The designer's creations belong in museum shows and conceptual photo shoots​,​ but one could imagine today's liquid plissé kaftans making a serious red-carpet splash.
By
  • Dan Thawley

PARIS, France —  Iris Van Herpen occupies a rather nebulous space between fashion and the noble disciplines of science, architecture and technology — a fact that enables multiple readings of her sculptural designs. In the context of today's fast-changing haute couture landscape, she is still singular in her pursuit of beauty in strange places.

For her latest experiment​,​ ​Van Herpen ​explored fashion in the 4th dimension by studying slow-motion bird flight in order to devise many of her rippling organza dresses. Inside Le Trianon, fellow Dutch innovators Studio Drift framed her creations with an eerie glass set: bisected tubes that dipped and peaked in a hypnotic display as her excruciatingly complex coats and dresses walked beneath them.

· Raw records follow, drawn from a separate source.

Simulation summary

[HSE06 hybrid DFT] ordered K1.5Na0.5Se in P-4m2, No. 115: D_calc = 2.337 g cm⁻³, avg. NN distance r_NN = 3.235 Å, lattice parameter a = 5.312 Å, length of lattice vector c = 7.507 Å, ⟨d⟩ from the Se site to its 8 NNs = 3.253 Å
[DFT (PBEsol)] Ga5AlN2P4 in P3m1, No. 156: min. optical phonon freq. at Γ (imag. as negative) = 49.32 cm^-1
[MACE-MPA-0 (machine-learned potential)] palladium platinum boride (Pd7PtB4) in Cm, No. 8: E_form = -0.28 eV/atom
[DFT (PBEsol)] Mg3Rh4Al intermetallic in P4/mmm, No. 123: volume = 14.2 Å³ per atom
[PET-OMat-S+D3(BJ) (machine-learned potential)] Ba3PtO4 in I4/mmm, -1% biaxial strain in the (001) plane: strain energy = 3.489 meV/atom, ⟨σ_∥⟩ (tension positive) = -3.100 GPa
[r2SCAN meta-GGA] AlBN2 in P-4m2, No. 115, external pressure of 2 GPa: dilatation ΔV/V = -0.706 %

Some possessed a sensual, floating quality and a new grasp on colour​ thanks to shots of sky blue, scarlet and minty green amongst skin-coloured garments. Others experimented with woven tailoring (less successful), occupying a middle ground between her fluid kaftan gowns and the strict, rigid shells she crafts like exoskeletons around the body.

The best of those swept in Rorschach-like wings away from the bust, accenting a new femininity for Van Herpen yet remaining firmly in the realms of wearable art. For the most part, Van Herpen’s creations belong in museum shows and conceptual photo shoots (two things she stages in abundance)​,​ however one could imagine her liquid plissé kaftans making a serious red-carpet splash in Venice this year.